Their love of country, millions all mis-spent,
How reconcile? by reconciling rent!

– George Gordon Byron

Reconciliation is a word bandied around as though everyone had the same shared understanding of what it means. Those who do use it in freely in terms of Northern Ireland’s shared history seem oddly reluctant to define it clearly when asked.

Within the tenets of the Catholic Church confession is often referred to as the Sacrament of Penance and Reconciliation. It’s a largely private emotional experience volunteered into by those who participate.

But it is a requirement of those who seek to take Holy Communion. It seems to me that, however it began, the way the same term is sometimes gets used by Sinn Fein politicians is a sort of quasi-religious echo of this order.

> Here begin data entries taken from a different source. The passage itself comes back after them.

1. benzotriazole adsorbed on fluorinated monoclinic HfO2(-111), with 18.3 F per nm², coverage 0.76 per nm², intact: r2SCAN+rVV10 (remark: the surface is metastable, as it has a lower form; a bond of the surface opens) shortest adsorbate–surface N–Hf distance 2.31 Å, largest change in nitrogen-nitrogen bond length on adsorption -0.042 Å, largest-magnitude change in C-N bond length on adsorption (signed) -0.013 Å, largest-magnitude change in N-H bond length on adsorption (signed) 0.010 Å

First-principles data

[MS1] GeS2 (Pnnm): volume = 22.8 Å³ per atom [experiment: GeS2 (I-42d): volume 22.88 Å³/atom (diffraction)]
[PET-OMat-S (machine-learned potential)] Ni3S (No. 63), (001)-plane biaxial strain: +4.5%, cell clamped out of plane: energy relative to the unstrained cell = 55.28 meV/atom, mean in-plane stress, positive in tension = 14.52 GPa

Computed values

* Ni4GeSi (space group Pmn21), (1 0 0) surface plane, film thickness 5.6 Å: r²SCAN+SOC mean density of states in a window of roughly ±0.2 eV centred on EF 0.609 states/eV per atom
* perovskite barium stannate: LDA V/N 13.6 A^3/atom; vs measured: volume = 13.87 Å³/atom (diffraction)
* InAl5As6 (space group P-3m1), neutral fluorine interstitial defect (F_{i}), 36 atoms per supercell, pure elements as reference: GGA-PBE E_form -2.75 eV
* MgZn4O5 (space group Cm): SevenNet-0 (machine-learned potential) Voigt–Reuss–Hill shear modulus 38.88 GPa, Hill-averaged Young's modulus 105.8 GPa, Poisson's ratio νH in the Hill approximation 0.360, vL (polycrystal) 6.023 km/s, polycrystalline shear wave velocity 2.816 km/s, elastic-constant Debye temperature TD 407.9 K
* AlInGa2O6 (space group R3): PBEsol+D3(BJ) mh* (harmonic average over directions) 1.600 m₀
* Al5P4As (space group R3m): GGA-PBE bulk modulus B0 79 GPa
* SnGe4Te5 (space group R3m): rev-vdW-DF2 a-axis length 4.263 angstrom, unit-cell parameter c 54.33 angstrom
* Y2Hf2O7 (yttrium hafnate) (space group C2/m), (0 1 0) surface plane, film thickness 14.1 Å: GGA-PBEsol surface energy γ 1.30 J/m²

DFT results

At the SevenNet-0 (machine-learned potential) level, ScTiBiAlO6 (space group R3) shows a bulk modulus of 136 GPa.

According to PBEsol, a neutral zirconium-site vacancy (V_Zr) in HfZrO4 (space group P-4m2) (24-atom supercell at -0.75% equibiaxial strain parallel to (001), pure elements as reservoirs) (remark: doubtful: it includes the strain energy of another functional's geometry) has a defect formation energy of 16.37 eV.

According to HSE06@PBE, a neutral oxygen-site vacancy (V_O) (next to 6 Mg) in Mg2ZnO3 (space group P-3m1) (simulation box of 24 atoms) has a calculated widest gap near the Fermi level of 2.081 eV and a calculated gap between filled and empty levels of 1.944 eV.

At the revPBE level, a neutral zinc-site vacancy (V_Zn) (site 4 of 7) in MgZn7O8 (space group P3m1) (pure-element reservoirs, 48-atom supercell) (remark: doubtful: it includes the strain energy of another functional's geometry) shows a defect formation energy of 5.71 eV.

PbIn2CaI6 (space group R3) was studied in DFT (r2SCAN) (remark: doubtful), where its electron band mass equals 0.84 m0.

DFT results

Within PBEsol, AlN (ε = -2.4% along [11-20], all other strain components zero) (remark: without LO-TO splitting) is found to have a highest zone-center phonon frequency of 733 cm-1. In the lab, AlN (F-43m) shows a highest zone-centre phonon of 646 cm⁻¹ (film, infrared spectroscopic ellipsometry).
GdNaO2 (I4_1/amd) (+3% biaxial strain in (001), no Poisson relaxation) was studied in PBE (remark: without LO-TO splitting), where its highest zone-center phonon frequency equals 393 cm-1.
Sc5C3N (P6_3mc) was studied in PET-OMat-S (machine-learned potential) (remark: without LO-TO splitting), where its highest zone-center phonon frequency equals 619 cm-1.
Within PET-MAD-S 1.6 (machine-learned potential), 9R Li ([0001] axis strained uniaxially by -1%) (remark: without LO-TO splitting) is found to have a highest zone-center phonon frequency of 272 cm-1.
Within MACE-MPA-0+D3(BJ) (machine-learned potential), SnTiMg4O8 (P2/m) (remark: without LO-TO splitting) is found to have a highest zone-center phonon frequency of 701 cm-1.
Within PBE, cubic HfSrO3 (remark: without LO-TO splitting) is found to have a highest zone-center phonon frequency of 567 cm-1.
Within optB88-vdW, WMoTe4 (P-6m2) (remark: without LO-TO splitting) is found to have a highest zone-center phonon frequency of 272 cm-1.
Within PET-MAD-S 1.6 (machine-learned potential), BAlNSb (Pmm2) (remark: without LO-TO splitting) is found to have a highest zone-center phonon frequency of 846 cm-1.
Within PBE, MgGeN2 (R3m) (remark: without LO-TO splitting) is found to have a highest zone-center phonon frequency of 794 cm-1.
Within r²SCAN, YAl2N3 (Immm) (remark: without LO-TO splitting) is found to have a highest zone-center phonon frequency of 671 cm-1.
Within PBEsol, ScLiS2 (R-3m) (-3% biaxial strain in (0001), no Poisson relaxation) (remark: without LO-TO splitting) is found to have a highest zone-center phonon frequency of 388 cm-1.
Within PBEsol, TiPbO3 (Amm2) (lattice fixed to that of BaTiO3) (remark: without LO-TO splitting) is found to have a highest zone-center phonon frequency of 569 cm-1. As measured, unstrained TiPbO3 (tetragonal, P4mm) has a highest zone-centre phonon of 794 cm⁻¹ (single crystal, A1(LO3) mode, Raman).
Within MACE-MPA-0 (machine-learned potential), Sn3S2Se (P-3m1) (on the lattice of Pb3S2Se) (remark: without LO-TO splitting) is found to have a highest zone-center phonon frequency of 222 cm-1.
Pt3MgCaO8 (R3m) was studied in MACE-MPA-0 (machine-learned potential) (remark: without LO-TO splitting), where its highest zone-center phonon frequency equals 589 cm-1.
Within PBE, YPO4 (I4_1/amd) (lattice fixed to that of YAsO4) (remark: without LO-TO splitting) is found to have a highest zone-center phonon frequency of 934 cm-1. As measured, unstrained YPO4 (I41/amd) has a highest zone-centre phonon of 1058 cm⁻¹ (Raman).
Ru3Co5 (Pmm2) was studied in MACE-MPA-0 (machine-learned potential) (remark: without LO-TO splitting), where its highest zone-center phonon frequency equals 211 cm-1.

This may be why it comes over as just plain odd by those unfamiliar with that structure. Even amongst those of us that are, reconciliation is by and large a votive act: ie given without the intention of recovery or use.

What it isn’t is a market-based transaction or a necessary qualifying act for the further acquisition of political grace. Ruth Dudley Edwards quotes an old friend of mine (and Slugger’s) with a fairly blunt truth on the matter:

Trevor Ringland, a policeman’s son who has spent much of his life trying to bring Catholics and Protestants, nationalists and unionists, together, rejects Sinn Fein’s concept of reconciliation, which allows them to honour their dead murderers.

“They feel they were justified in the campaign they carried out,” pointed out Ringland. “If we all adhered to that standard we would all say that Bloody Sunday, Michael Stone and all the other loyalist atrocities were justified – but the rest of us don’t feel they were.” Sinn Fein was not engaged in “genuine reconciliation”, which is based “on calling things wrong that were wrong”.